Democratic Union Party (PYD)/Peoples Protection Units (YPG)

Founded in 2003, the PYD and its military wing the YPG are the ideological sister group of the Kurdistan Workers Party (PKK), which has fought a decades-long conflict with Turkey.

Following the beginning of the Syrian civil war in 2011, the PYD managed to take control of much of the Syria's north in the security vacuum that followed.

The group claims to espouse an ideology called "democratic confederalism", based on the ideology of PKK founder and leader Abdullah Ocalan, who has been in prison in Turkey since 1999.

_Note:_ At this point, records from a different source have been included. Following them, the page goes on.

Properties predicted by machine learning for materials that may not exist (not calculations)

AgYTe2 (P-42_1m), silver vacancy (V_Ag); ML-HSE06 (remark: further charges may be stable); (0/-1) thermodynamic transition level above the valence band edge 0.0 eV
C15H14N4Pd6 (Pca2_1); ML-r2SCAN+rVV10; enthalpy of formation 0.0 eV per atom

Y-Ta-Pt-Au compound Y12TaPt3Au4 (P4/mmm)
functional: ML-r2SCAN
predicted band gap: 0.00 eV

copper telluride (Cu3Te2) (P4mm), (001)-oriented surface
functional: ML-r2SCAN
ΔE_ads(OOH) at the r²SCAN level: 4.28 eV

Ca3La3AgIr3Pd3 (Pm)
functional: ML-r2SCAN
bulk modulus: 77 GPa

a-Sc0.8Y0.2O1.29N0.14/1L WSe2 heterojunction
functional: ML-r2SCAN with hybrid band edges
remark: a learned potential made the glass; this method failed a lab check
conduction band offset (CBO, Sc0.8Y0.2O1.29N0.14 relative to WSe2): 2.33 eV

Bi2(SeO4)(SiO3)2 (C2/c)
functional: ML-r2SCAN
hole effective mass: 2.06 m0

Cs3MnNiF9 (Fm-3m)
functional: ML-r2SCAN+U
predicted band gap: 3.32 eV

amorphous Sb9S91
functional: ML-r2SCAN
remark: a learned potential made the glass
static relative permittivity ε_r: 6.53

Ca-Sc-Zn compound CaScZn2 (P4/mmm), (110)-oriented surface
functional: ML-r2SCAN
surface energy per unit area: 1.02 J m⁻²

Ca4CeTh3P4N4 (P-1)
functional: ML-r2SCAN+rVV10
hole effective mass: 1.06 m0

Al5As3Te3 (Pmm2)
functional: ML-r2SCAN+rVV10
electron effective mass m*: 0.36 m0

SnIr2O7 (P42/mmc), (112) surface
functional: ML-r2SCAN
E_vac − E_F: 6.38 eV

LiAlBPN4 (Cc)
functional: ML-r2SCAN
elastic shear modulus: 157 GPa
| Formula | Space group | System | Functional | Remark | Ionization potential [eV] |
|---|---|---|---|---|---|
| Zn3CdS4(101) slab | C2/c | - | ML-r²SCAN+D4 | - | 6.31 |
| CaAg2GeSe4 | I-42m | (102) surface | ML-r²SCAN+rVV10 | - | 5.46 |
| HgZnBeTe3(101) slab | C2221 | - | ML-r²SCAN+rVV10 | - | 5.42 |
| K8CaSc6GeS16 | P2/m | (100) surface | ML-r2SCAN meta-GGA | - | 4.09 |
| Pb2OI2(110) slab | C2/m | - | ML-r²SCAN+rVV10 | - | 6.10 |
| Ba3MgTaNbO9(11-20) slab | P3m1 | - | ML-r2SCAN meta-GGA | - | 6.01 |
| LiHf2N3(131) slab | Cmcm | - | ML-r2SCAN meta-GGA | - | 4.40 |
| K3AsSe4 | R3c | (11-20) surface | ML-r2SCAN meta-GGA | - | 4.05 |
| SrLi7Ca3Nd14Os7O46(001) slab | C2 | - | ML-r2SCAN meta-GGA | 4f levels left out | 3.33 |
| Ca2WO5(100) slab | P21/c | - | ML-r²SCAN+rVV10 | - | 5.66 |
| SrLa2MoO7(110) slab | P21/c | - | ML-r2SCAN meta-GGA | - | 5.36 |
| Zn3Al2Se6(20-1) slab | C2 | - | ML-r²SCAN+rVV10 | - | 6.02 |
| ZnAl(HAsO4)(AsO4)·2H2O | P21 | (001) surface | ML-r²SCAN+rVV10 | - | 8.01 |
| Ca2GeAs2(100) slab | P21/c | - | ML-r2SCAN meta-GGA | - | 3.55 |
| Mg3Zn3MoO9 | Pca21 | (201) surface | ML-r2SCAN meta-GGA | - | 5.79 |
| CaMnZnP2 | P-3m1 | (01-12) surface | ML-r2SCAN meta-GGA | - | 3.93 |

SnCO2 (I-4m2) was studied in ML-r2SCAN+U, where its bulk modulus K equals 27 GPa.
Va_O^0 in Sc6O7 (C2/m) (at the O-rich extreme) was studied in ML-DFT-r2SCAN, where its energy of formation equals 6.5 eV.
Lu5Zn4P6Ru10 (P4/mbm) was studied in ML-DFT-r2SCAN, where its bulk modulus K equals 177 GPa.
O_F in ZnAu2F8 (P2_1/c) was studied in ML-DFT-HSE06 (remark: further charges may be stable), where its charge-state transition level (0/-1) referenced to the VBM equals 3.3 eV.
Within ML-DFT-r2SCAN, the (100) surface of Mn3Ga7 (C2/m) is found to have a work function φ of 4.3 eV.
a CdF2 (110)/Sr2TiO4 (001) stack, lattice match 2 was studied in ML-r2SCAN+rVV10 (remark: this method failed a lab check), where its interfacial work of separation equals 1.4 J m-2.
bilayer ScPSe4 was studied in ML-r2SCAN+rVV10 (remark: this method failed a lab check), where its work of adhesion equals 0.25 J m-2.
Within ML-r2SCAN+rVV10, Sb5AsI6O8 (P2_1/c) is found to have an E_f of -1.0 eV atom⁻¹.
At the ML-r2SCAN+rVV10 with HSE06 band edges level, an Au(111) contact to 1L BiOBr (remark: this method failed a lab check) shows an n-type barrier height of -0.1 eV. According to ML-r2SCAN with HSE06 band edges, the ScPd3/Ge(110) interface (remark: this method failed a lab check) has an n-type barrier height of 0.5 eV. At the ML-RPBE level, the GaSb3O9(201) surface in Cmme, No. 67 shows an adsorption energy of atomic hydrogen at the GGA-RPBE level of -1.4 eV. At the ML-DFT (r2SCAN) level, Sr2YAu4In3 in P-4m2 shows an estimated band-gap energy of 0.0 eV. According to ML-r2SCAN with hybrid band edges, the Be0.6Zr0.4O1.4/1L WS2 interface (remark: a learned potential made the glass; this method failed a lab check) has a CBM of Be0.6Zr0.4O1.4 relative to WS2 of 2.2 eV. At the ML-r2SCAN+rVV10 level, the C5H7FO4(021) surface in P2_1/c, No. 14 shows an IP of 6.7 eV. At the ML-DFT (r2SCAN) level, the (10-10) surface of Ba3Mg2 in P-3m1 shows a γ_surf of 0.4 J/m^2. According to ML-r2SCAN+rVV10, Ca3BP3 in Pnma, No. 62 has an effective mass of electrons of 0.7 m0.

formula	theory	remark	estimated Tauc gap [eV]
amorphous Si85Y15 oxynitride with 50% N	ML-r²SCAN with HSE06's shift	a learned potential made the glass; this method failed a lab check	4.78
amorphous Mo oxynitride with 16% N	ML-r²SCAN with HSE06's shift	a learned potential made the glass; this method failed a lab check	3.42
non-crystalline Nb0.32Si0.1Se0.58	ML-r²SCAN with HSE06's shift	a learned potential made the glass; this method failed a lab check	1.86
non-crystalline Ga0.15Ge0.45Te0.31Se0.09	ML-r²SCAN with HSE06's shift	a learned potential made the glass; this method failed a lab check	0.56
| Formula | Space group | Case | Functional | Surface energy per unit area [J/m2] |
|---|---|---|---|---|
| MnInF6 | P-1 | (100) surface | ML-r2SCAN+U | 0.47 |
| orthorhombic VMn$_2$Si$_4$(1 1 2) surface | Immm | - | ML-r²SCAN | 1.77 |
A fitted model's guesses for materials that may not exist:

ML-r2SCAN gives Sr₂CuAl (Amm2) a resistivity–mean free path product along the best axis of 11.4 ×10⁻¹⁶ Ω m².
ML-r2SCAN predicts that Ba₂CoAgAs₄Au₂ (Cmm2) has a resistivity–mean free path product along the best axis of 22.4 ×10⁻¹⁶ Ω m².
ML-r2SCAN gives Hf₃Zr₂Ta₄Si₁₂C₃ (P4̄m2) a resistivity–mean free path product along the best axis of 20.8 ×10⁻¹⁶ Ω m².
ML-r2SCAN predicts that Sr2Ni3PdRh12Pb4 (Pca21) has a resistivity–mean free path product along the best axis of 14.1 ×10⁻¹⁶ Ω m².
ML-r2SCAN predicts that MnFeZnSb (R3m) has a resistivity–mean free path product along the best axis of 19.2 ×10⁻¹⁶ Ω m².
ML-r2SCAN predicts that CeAlSn₄Bi₂Pt₄ (P3̄m1) has a resistivity–mean free path product along the best axis of 16.8 ×10⁻¹⁶ Ω m².
ML-r2SCAN gives LuCr₁₄Si₉Ru₂ (I4/mmm) a resistivity–mean free path product along the best axis of 26.8 ×10⁻¹⁶ Ω m².
ML-r2SCAN gives Ti₂SbW (P6₃/mmc) a resistivity–mean free path product along the best axis of 12.2 ×10⁻¹⁶ Ω m².
ML-r2SCAN predicts that Nb2Cr3Sc (P63/mmc) has a resistivity–mean free path product along the best axis of 23.6 ×10⁻¹⁶ Ω m².
ML-r2SCAN gives YbTa₂Mn₁₂V₁₀CrRh₆ (P4/mmm) a resistivity–mean free path product along the best axis of 15.2 ×10⁻¹⁶ Ω m².
ML-r2SCAN gives InPd₃Al₂ (P4/mmm) a resistivity–mean free path product along the best axis of 9.3 ×10⁻¹⁶ Ω m².
ML-r2SCAN predicts that Y₂Ir₅Zn₅ (Pmmm) has a resistivity–mean free path product along the best axis of 8.4 ×10⁻¹⁶ Ω m².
Approximate values from a learned model for known or invented materials:

ML-r2SCAN gives a Vac(B)^0 center in Ti2Ru5GeB2 (P4/mbm, tetragonal) (B-rich growth conditions) a formation enthalpy of 2.2 eV. ML-r2SCAN gives a Vac(Al)^0 center in Mg8Al3 (P-1, triclinic) (Al-rich growth conditions) a formation enthalpy of 0.7 eV. ML-r2SCAN predicts that a Vac(N)^0 center in Y2InN (P6_3/mmc, hexagonal) (N-rich growth conditions) has a formation enthalpy of 4.7 eV. ML-r2SCAN gives a Vac(Ir)^0 center in MoIr7 (P-6m2, hexagonal) (Ir-rich growth conditions) a formation enthalpy of 1.7 eV. ML-r2SCAN gives a Vac(Co)^0 center in Cr4CoSi (P4/mcc, tetragonal) (Co-rich growth conditions) a formation enthalpy of 1.9 eV. ML-r2SCAN gives a Vac(Te)^0 center in Li3SiTe3 (P-31m, trigonal) (Te-rich growth conditions) a formation enthalpy of 1.8 eV. ML-r²SCAN+rVV10 gives a Vac(Si)^0 center in SiS2 (P4_2/nmc, tetragonal) (Si-rich growth conditions) a formation enthalpy of 4.1 eV. ML-r2SCAN gives a Vac(Cr)^0 center in Cr2C (Fmmm, orthorhombic) (Cr-rich growth conditions) a formation enthalpy of 2.2 eV.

{"formula": "Pbam PbZrO3(001) on Fd-3m Si(100)", "xc": "ML-r2SCAN+rVV10", "remark": "this method failed a lab check", "work of separation [J/m2]": 1.65}
{"formula": "amorphous La27Ge6Se67", "xc": "ML-r2SCAN+rVV10", "remark": "a learned potential made the glass", "tensile modulus [GPa]": 36.4}
{"formula": "Li8Al4Ta3NbO20", "sg": "P21/m", "case": "(100) surface", "xc": "ML-r²SCAN", "surface energy [J/m2]": 1.14}
{"formula": "CaGa2Se4", "sg": "I422", "xc": "ML-r2SCAN and r2SCAN+rVV10", "static ε_r": 12.5}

Y3Zn4In2Si4 (P21/m) by ML-r2SCAN meta-GGA -> interband contribution to ε2 at 1.25 eV 32.5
ordered LaMg0.5Zn0.5Pd2 (space group R-3m) / ML-r2SCAN meta-GGA / spectral position of the reflectivity minimum: 472 nm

Output of a DFT surrogate (not first-principles results):

CoAl(110) on CaF2(110) (fluorite structure) by ML-r2SCAN+rVV10 (remark: this method failed a lab check) -> ideal work of separation (W_sep) 0.53 J m⁻²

Neural-network predictions for real and hypothetical materials (not first-principles results)

ML-r²SCANh run on AgGe₂LaS₆ (C2/c) finished: estimated E_gap = 2.5 eV
ML-HSE run on Dy3InO6 (Cmc21), interstitial In (remark: further charges may be stable; 4f levels left out) finished: (+/0) level relative to the valence band maximum = 3.7 eV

A fitted model's guesses for known or invented materials (not calculations).

Formula & Symmetry & Case & Method & Remark & E(0/+) - E$_{VBM}$ [eV] \\
\hline
Cd$_{2}$ZnTe$_{3}$ (cadmium zinc telluride) & No. 9 & Li$_{\mathrm{Cd}}$ & ML-r2SCAN+rVV10 with HSE06 band edges & further charges may be stable & 0.01 \\
Ba$_{3}$Al$_{3}$As$_{5}$ (barium aluminum arsenide) & No. 167 & Mo$_{\mathrm{As}}$ & ML-r2SCAN+rVV10 with HSE06 band edges & further charges may be stable & 0.58 \\
Ba2OTe & P4/nmm & I on O's site & ML-r2SCAN+rVV10 with HSE06 band edges & further charges may be stable & 2.60 \\
O2 Si1 & No. 154 & N$_{\mathrm{O}}$ & ML-PBE0 & further charges may be stable & 1.78 \\
RaMnO2 & P3121 & La on Ra's site & ML-HSE & further charges may be stable & 2.73 \\
Be1 Ga4 In2 Mg2 Te12 & No. 1 & Te$_{\mathrm{Mg}}$ & ML-r2SCAN+rVV10 with HSE06 band edges & further charges may be stable & 0.46 \\
Au$_{2}$InGaTe$_{4}$ (gold indium gallium telluride) & No. 146 & V$_{\mathrm{In}}$ & ML-r2SCAN with HSE06 band edges & further charges may be stable & 0.14 \\
Mg2 S1 Se1 & No. 156 & Ge$_{\mathrm{Mg}}$ & ML-HSE & further charges may be stable & 1.69 \\
ZnS (zinc sulfide) & No. 186 & Al$_{\mathrm{Zn}}$ & ML-HSE & further charges may be stable & 3.40 \\
KVWO$_{6}$ (potassium vanadium tungsten oxide) & No. 62 & F$_{\mathrm{O}}$ & ML-HSE & further charges may be stable & 2.85 \\
Li$_{2}$MgBr$_{4}$ (lithium magnesium bromide) & No. 65 & Se$_{\mathrm{Br}}$ & ML-r2SCAN with HSE06 band edges & further charges may be stable & 1.49 \\
AlAsSe3 & C2/m & Se vacancy & ML-r2SCAN+rVV10 with HSE06 band edges & further charges may be stable & 0.50 \\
* WSi<sub>2</sub>(110) (molybdenum disilicide structure)/Cr(110) interface: ML-r2SCAN+rVV10 (remark: this method failed a lab check) work of separation (WoS) 4.5 J m⁻²
* Ir(111) on MoSi-ended Mo3Si(001) (A15 structure): ML-r2SCAN+rVV10 (remark: this method failed a lab check) work of separation (WoS) 4.8 J m⁻²
* Pd(001) on Ti-ended TiB2(0001) (aluminium diboride structure): ML-r2SCAN+rVV10 (remark: this method failed a lab check) work of separation (WoS) 5.8 J m⁻²
* LiTaO<sub>3</sub>(10−10) (lithium niobate structure)/Sb(0001) interface: ML-r2SCAN+rVV10 (remark: this method failed a lab check) work of separation (WoS) 0.3 J m⁻²
* YSi(111) (CrB structure)/Au(001) interface: ML-r2SCAN+rVV10 (remark: this method failed a lab check) work of separation (WoS) 2.6 J m⁻²
* Sc<sub>2</sub>Si<sub>2</sub>O<sub>7</sub>(111) (thortveitite structure)/Sn(100) interface: ML-r2SCAN+rVV10 (remark: this method failed a lab check) work of separation (WoS) 0.4 J m⁻²
* HfO<sub>2</sub>(101) (tetragonal zirconia structure)/Ce(111) interface: ML-r2SCAN+rVV10 (remark: this method failed a lab check) work of separation (WoS) 1.8 J m⁻²
* La-terminated La<sub>2</sub>SiO<sub>5</sub>(010) (X1 oxyorthosilicate structure)/Sb(0001) interface: ML-r2SCAN+rVV10 (remark: this method failed a lab check) work of separation (WoS) 0.4 J m⁻²
* Y(0001) on S-ended Ti2SC(0001) (211 MAX structure): ML-r2SCAN+rVV10 (remark: this method failed a lab check) work of separation (WoS) 3.4 J m⁻²
* TaN-terminated Ta<sub>2</sub>N(11−21) (ε-Fe2N structure)/Pd(111) interface: ML-r2SCAN+rVV10 (remark: this method failed a lab check) work of separation (WoS) 4.6 J m⁻²
* RuSi(110) (caesium chloride structure)/Ni(111) interface: ML-r2SCAN+rVV10 (remark: this method failed a lab check) work of separation (WoS) 4.2 J m⁻²
* ZnF<sub>2</sub>(110) (rutile structure)/Co(0001) interface: ML-r2SCAN+rVV10 (remark: this method failed a lab check) work of separation (WoS) 0.8 J m⁻²
* YTaO<sub>4</sub>(−111) (M′-fergusonite structure)/Ca(111) interface: ML-r2SCAN+rVV10 (remark: this method failed a lab check) work of separation (WoS) 1.2 J m⁻²
* TiC(001) (rock salt structure)/AgMg(110) interface: ML-r2SCAN+rVV10 (remark: this method failed a lab check) work of separation (WoS) 1.7 J m⁻²
* CoSi<sub>2</sub>(111) (fluorite structure)/Ir(111) interface: ML-r2SCAN+rVV10 (remark: this method failed a lab check) work of separation (WoS) 4.3 J m⁻²
* MoC(10−10) (tungsten carbide structure)/Pd(111) interface: ML-r2SCAN+rVV10 (remark: this method failed a lab check) work of separation (WoS) 4.4 J m⁻²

Neural-network predictions for real and hypothetical materials:

| crystal | symmetry | theory | static dielectric constant |
|---|---|---|---|
| cubic Be$_{7}$SrTe$_{8}$ | F$\bar{4}$3m, No. 216 | ML-r2SCAN and r2SCAN+rVV10 | 9.1 |
| orthorhombic TiNaLiO$_{3}$ | Cmcm, No. 63 | ML-HSE | 13.8 |
| orthorhombic ordered In$_{0.2}$Al$_{0.8}$Sb | Imm2, No. 44 | ML-r2SCAN and r2SCAN+rVV10 | 12.2 |
| orthorhombic SnHf$_{3}$Sr$_{3}$S$_{10}$ | Pnn2, No. 34 | ML-r2SCAN and r2SCAN+rVV10 | 35.2 |
| monoclinic In$_{3}$TlSe$_{5}$ | C2/m, No. 12 | ML-r²SCAN | 26.2 |
| Cs2HgGeTe4 | I-42m | ML-r2SCAN+rVV10 | 10.5 |
| orthorhombic MoW$_{2}$Y$_{2}$O$_{12}$ | P2$_{1}$2$_{1}$2$_{1}$, No. 19 | ML-HSE | 6.9 |
| Na2S2 | P-62m | ML-r²SCAN | 6.26 |
| monoclinic SbAsO$_{4}$ | P2$_{1}$/m, No. 11 | ML-r2SCAN and r2SCAN+rVV10 | 16.3 |
| cubic Bi$_{4}$Ag$_{3}$Y$_{3}$ | I$\bar{4}$3d, No. 220 | ML-r2SCAN and r2SCAN+rVV10 | 36.5 |
| orthorhombic TlK$_{3}$P$_{2}$ | Ibam, No. 72 | ML-r2SCAN and r2SCAN+rVV10 | 12.4 |
| orthorhombic AlZnAsSe | Pmm2, No. 25 | ML-r2SCAN and r2SCAN+rVV10 | 10.2 |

# Approximate values from a learned model for known or invented materials

crystal, space group, method, result
tetragonal Ac3Ir2O10, I4/mmm, ML-r2SCAN, spin polarization of the current -35 %
Zr2HgIn8, P4/mmm, ML-r2SCAN, speed of sound (transverse waves) 1.58 km s⁻¹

a (120)-oriented TaRu<sub>3</sub>P<sub>2</sub> surface (Pmc2<sub>1</sub>) was studied in ML-r2SCAN meta-GGA, where its surface energy equals 2.1 J/m2. a (101)-oriented RuCuAl surface (I4<sub>1</sub>/acd) was studied in an ML model of the study of adsorption in HSE06+D4 (starting from r²SCAN's structures), where its adsorption energy of S by HSE06+D4 equals -2.3 eV. a (010)-oriented Cr<sub>4</sub>CoCuNi<sub>12</sub>Ru<sub>2</sub> surface (P-1) was studied in ML-r2SCAN meta-GGA, where its work function equals 4.6 eV. an In<sub>0.0625</sub>Al<sub>0.9375</sub>As<sub>0.3125</sub>Sb<sub>0.6875</sub>/InAs<sub>0.0625</sub>P<sub>0.6875</sub>Sb<sub>0.25</sub> heterostructure, strained to InP (001) was studied in ML-HSE06 with spin–orbit coupling (remark: this method failed a lab check), where its hole barrier from the first layer into the second equals 0.1 eV. Within ML-HSE06 hybrid DFT, YVO2(SeO3) (Pbcm) is found to have a predicted band gap of 2.8 eV. Within ML-r²SCAN+U and HSE06, GaCrSbO6 (P42nm) is found to have a static permittivity of 20. a (104)-oriented Ir<sub>8</sub>Cu surface (I4/mmm) was studied in ML-r2SCAN meta-GGA, where its surface energy equals 2.4 J/m2. a (100)-oriented LiZn<sub>3</sub>InS<sub>5</sub> surface (P1) was studied in ML-r2SCAN meta-GGA, where its ionization energy equals 6.4 eV. a (01-1)-oriented LiHfSc<sub>4</sub>AlSe<sub>11</sub> surface (P1) was studied in ML-DFT (PBEsol), where its ionization energy equals 5.6 eV. Within ML-DD-RSH-CAM, Cr<sub>H</sub> in C<sub>13</sub>H<sub>12</sub>CrO<sub>5</sub> (P-1) (remark: further charges may be stable) is found to have a transition level above valence band (+1/0) of 2.4 eV. Within ML-r2SCAN meta-GGA, BaNb<sub>2</sub>O(P<sub>4</sub>O<sub>13</sub>)(P<sub>2</sub>O<sub>7</sub>) (C2/m) is found to have a hole mass of 8 m_e. Within ML-r²SCAN with HSE06's shift, amorphous Si64P18Ca18 oxide (remark: a learned potential made the glass; this method failed a lab check) is found to have a predicted Tauc gap of 7.2 eV. Within ML-r²SCAN+U, HfCoPdO<sub>4</sub> (R3m) is found to have a bulk modulus of 170 GPa. Within ML-HSE06 on a learned potential's paths, zirconium vacancy diffusion in Lu<sub>2</sub>ZrO<sub>5</sub> (P-1) (ion charge: 2, path: the easiest) is found to have a migration barrier of 2.8 eV. a (001)-oriented Co<sub>2</sub>Ti<sub>3</sub>Se<sub>7</sub>S surface (Cm) was studied in an ML model of the study of adsorption in HSE06+D4 (starting from r²SCAN's structures), where its adsorption energy of H by HSE06+D4 equals -0.1 eV. The (010) surface of CaPtRh2O6 (Cmmm) was studied in ML-r2SCAN meta-GGA, where its surface energy equals 1.5 J/m2. ordered Hf<sub>0.4</sub>Zr<sub>0.6</sub> (P4<sub>1</sub>32) was studied in ML-r2SCAN meta-GGA, where its energy of formation equals 0.1 eV/atom. amorphous As34Ge18Se34S14 was studied in ML-r²SCAN+rVV10 (remark: a learned potential made the glass), where its formation energy equals -0.1 eV/atom. H<sub>i</sub> in magnesium telluromolybdate (MgMoTeO<sub>6</sub>) (P2<sub>1</sub>2<sub>1</sub>2) was studied in ML-HSE06 hybrid DFT (remark: further charges may be stable), where its transition level above valence band (+1/0) equals 3.0 eV. Within ML-r2SCAN meta-GGA, v<sub>O</sub>[0] in Ca<sub>3</sub>TaTi<sub>3</sub>GaO<sub>13</sub> (Fdd2) (O-rich) is found to have a defect formation energy of 4.9 eV. V<sub>O</sub>[0] in Y<sub>4</sub>Sn<sub>9</sub>Si<sub>4</sub>O<sub>30</sub> (C2/m) (O-rich) was studied in ML-r2SCAN meta-GGA, where its defect formation energy equals 3.4 eV. Within ML-HSE06 hybrid DFT, Rb<sub>2</sub>PdBi<sub>2</sub> (Cmcm) is found to have an electronic permittivity of 9. the cadmium telluride (001)–YPt<sub>2</sub> interface was studied in ML-r2SCAN meta-GGA, where its interface energy equals 0.3 J/m². Within ML-r2SCAN meta-GGA, a dilute Co solute in Ir (Fm-3m) is found to have a heat of solution from its element of 0.1 eV. Within ML-r2SCAN meta-GGA, CaTi<sub>2</sub>Cu<sub>6</sub>As<sub>8</sub>O<sub>30</sub> (Pmmm) is found to have a shear modulus of 45 GPa. Within ML-r²SCAN+rVV10 with HSE06 band edges, Si on Al's site in In3AlSb4 (P-43m) (remark: further charges may be stable) is found to have a transition level above valence band (+1/0) of 0.9 eV. CaYRu<sub>4</sub> (F-43m) was studied in ML-r2SCAN meta-GGA, where its energy of formation equals -0.1 eV/atom. Within ML-r²SCAN+rVV10, amorphous Si60B23Al17 oxynitride with 47% N (remark: a learned potential made the glass) is found to have a Young's modulus of 139 GPa. Within ML-r²SCAN+rVV10, TlGaAlI3 (P21/m) is found to have a predicted band gap of 1.3 eV. Within ML-r²SCAN+U, Ni<sub>7</sub>VO<sub>8</sub> (Fm-3m) is found to have a hole mass of 5 m_e. Within ML-r²SCAN+rVV10, a titanium(10-10) contact to ML palladium diselenide is found to have a unrelaxed work of separation of 6.6 J/m². Within ML-r²SCAN+rVV10, vanadium(110) on a lithium oxide (111) (antifluorite structure) substrate (remark: this method failed a lab check) is found to have a work of separation of 0.8 J/m².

Turkey has long viewed the growth of the PYD with deep concern, and a peace process between Turkey and the PKK collapsed in 2015 in part over the spread of the Syrian Kurds' influence.

Since then, Erdogan has repeated his determination that he would "never allow the establishment of a Kurdish state in northern Syria".

What does Turkey want in northern Syria?

Turkey fears that a pro-PKK entity on its southern border would inevitably become a launchpad for attacks on Turkey.

In addition, Turkey wants to expell Syrian refugees from Turkey and resettle them in a "safe zone" it plans to create in northern Syria.

Turkey has the largest refugee population in the world, and the presence of Syrians in the country has increasingly led to animosity from Turks who blame them for crime, unemployment and the dilution of Turkish culture.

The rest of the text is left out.